By Julio Enríquez-Ornelas

American writers who are read as part of Ethnic Literature do not perform with the authorial intention of being identified or read as such. Yet, they are. As a result, once this moniker is imprinted upon their work, their writing begins to carry a different weight and perform a different labor than white American writers. At times their writing is expected to represent an ethnic experience, as opposed to being read as a mainstream American experience. Writers labeled ethnic do not strive to write to prove nor educate those in power on their experience, but their work serves that purpose. Instead, they produce innovative writing much like white writers who are deemed solely American.

White American authors on the other hand can write of a plethora of experiences and still be read as canonical. For them this may include writing of ethnic experiences. For example, in Island of the Blue Dolphins (1960) Scott O’Dell writes of the last surviving indigenous girl in California and in Sadako and the Thousand Paper Cranes (1977) Eleanor Coerr writes of the devastation caused after the bombing of Hiroshima in World War II. Both young adult books center on the experience of young girls who must live in the aftermath of the violence inflicted on their bodies, communities, and native geographies. Both of these books have been read by elementary school students in California as part of an effort to include ethnic histories in the classroom. Both of these books were my first encounters with works of literature produced by white American authors who write ethnic narratives. In other words, my first experiences with ethnic texts are crafted from the perspective of white authors. Truthfully, that is problematic.

This is an example of white American privilege. White Americans can produce a wide range of narratives beyond their lived experience. Meanwhile, canonical ethnic writers write of their ethnic lived experience, often tied to the histories of institutionalized racism inflicted upon them, and very few write of experiences beyond their own. The following books are examples of American canonical writers whose texts center on lived ethnic narratives and texts that shaped me as a reader; Invisible Man (1952) by Ralph Ellison, The Fire Next Time (1963) by James Baldwin, Macho (1973) by Victor Villaseñor, Hunger of Memory (1982) by Richard Rodríguez, The House on Mango Street (1983) by Sandra Cisneros, Borderlands/La Frontera: The New Mestiza (1987) by Gloria Anzaldúa, and The Joy Luck Club (1989) by Amy Tan. All of these authors fall within the purview of Ethnic American literature. Arguably, educators and canon makers make it clear to readers that these authors are ethnic writers before they are American. In some ways, this classification marks a limitation in terms of the potential value their work can have within an American literary landscape because their labor—writing— is limited in terms of how it is read because they serve as examples of ethnic representations. The value of one’s labor is determined by one’s coloniality of power. How a writer functions in relation to the dominant group is what Anibal Quijano considers coloniality of power.

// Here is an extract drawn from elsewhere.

[-0.667, 2.724, 18.648], [-6.008, 5.394, 18.643], [-3.339, 4.059, 18.643], [2.67, 6.061, 19.243], [-2.666, 8.726, 19.24], [-0.001, 7.393, 19.237], [1.338, 3.389, 19.24], [-4.002, 6.059, 19.239], [-1.337, 4.732, 19.238], [0.005, 0.718, 19.242], [-5.341, 3.392, 19.242], [-2.673, 2.055, 19.244], [2.009, 8.063, 20.888], [-3.338, 10.736, 20.887], [-0.669, 9.404, 20.885], [0.67, 5.394, 20.888], [-4.676, 8.066, 20.89], [-2.003, 6.727, 20.884], [-0.668, 2.72, 20.888], [-6.008, 5.392, 20.887], [-3.34, 4.055, 20.884], [2.673, 6.061, 21.482], [-2.672, 8.733, 21.483], [0.001, 7.396, 21.48], [1.336, 3.389, 21.482], [-4.009, 6.063, 21.482], [-1.332, 4.724, 21.48], [0.004, 0.718, 21.484], [-5.344, 3.389, 21.484], [-2.669, 2.053, 21.483], [3.343, 7.396, 22.485], [-2.006, 10.068, 22.489], [0.67, 8.732, 22.482], [2.003, 4.726, 22.485], [-3.341, 7.398, 22.485], [-0.664, 6.059, 22.484], [0.668, 2.053, 22.489], [-4.674, 4.726, 22.482], [-2.003, 3.391, 22.48], [-4.012, 9.405, 23.11], [-1.335, 8.065, 23.1], [1.342, 6.732, 23.109], [-5.35, 6.731, 23.111], [-2.67, 5.395, 23.091], [0.006, 4.053, 23.11], [-6.679, 4.058, 23.112], [-4.005, 2.72, 23.104], [-1.332, 1.385, 23.11]]}}], "notes_on_the_results": {"notes": ["in cells 1, 2, 3 and 4 the two interfaces together are rich in the semiconductor's anions, as the search could choose among a face's endings and add atoms; a real contact with fewer to draw on could have another barrier", "at electron barriers under 0.22 eV the Fermi level is inside r²SCAN's own conduction band, whose electrons may hold the barrier up", "the search could add or remove atoms at the chemical potentials given, as if from a reservoir, and the interface energy includes what that gained; had the two crystals been their only source, with pure elements left over, the same cells would give 3.17 J/m², or less if those elements reacted in turn", "the calculated gap is 0.2 to 0.4 eV narrower than the measured one"]}, "run_times": ["structure search with the learned potential PET-MAD, 6 runs (122 to 247 atoms): 796 to 1,610 s each on 16 vCPUs (AMD EPYC, Intel Xeon).", "r²SCAN relaxation in our DFT code, 4 runs (122 to 247 atoms): 228 to 1,644 s each on 16 vCPUs (AMD EPYC, Intel Xeon).", "r²SCAN single point in our DFT code (195 atoms): 370 s on 60 vCPUs (AMD EPYC).", "r²SCAN single point in our DFT code (122 atoms): 261 s on 16 vCPUs (AMD EPYC).", "r²SCAN single point in our DFT code, 2 runs (226 to 247 atoms): 423 to 472 s each on 60 vCPUs (AMD EPYC)."]}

Within this notion, the labor of white people historically has been given more value than the labor performed by non-Whites. In the present, non-whites and whites are writing, but this does not mean both are received the same way. Often, those in power in American literary spaces are white and thus they establish what has more value through the topics, themes, and tropes recognized as part of mainstream literature. Consequently, those in power determine how ethnic writers are situated within the cannon. Ethnic writers within the canon write of their oppression from their oppression to those benefiting from the very same colonial legacy; inevitably they are speaking against those who are oppressing them, while simultaneously sustaining the very same structures of oppression. It is as if they are only seen, read, heard, and given space if they speak of/from their oppression. Hence, ethnic narratives are often read as writing that veers out of the ordinary in exceptional ways. On the other hand, I wonder if these authors can write of experiences beyond their ethnic one? How would people read books written by ethnic authors that centered on the hardships experienced by a white young girl from a middle-class background?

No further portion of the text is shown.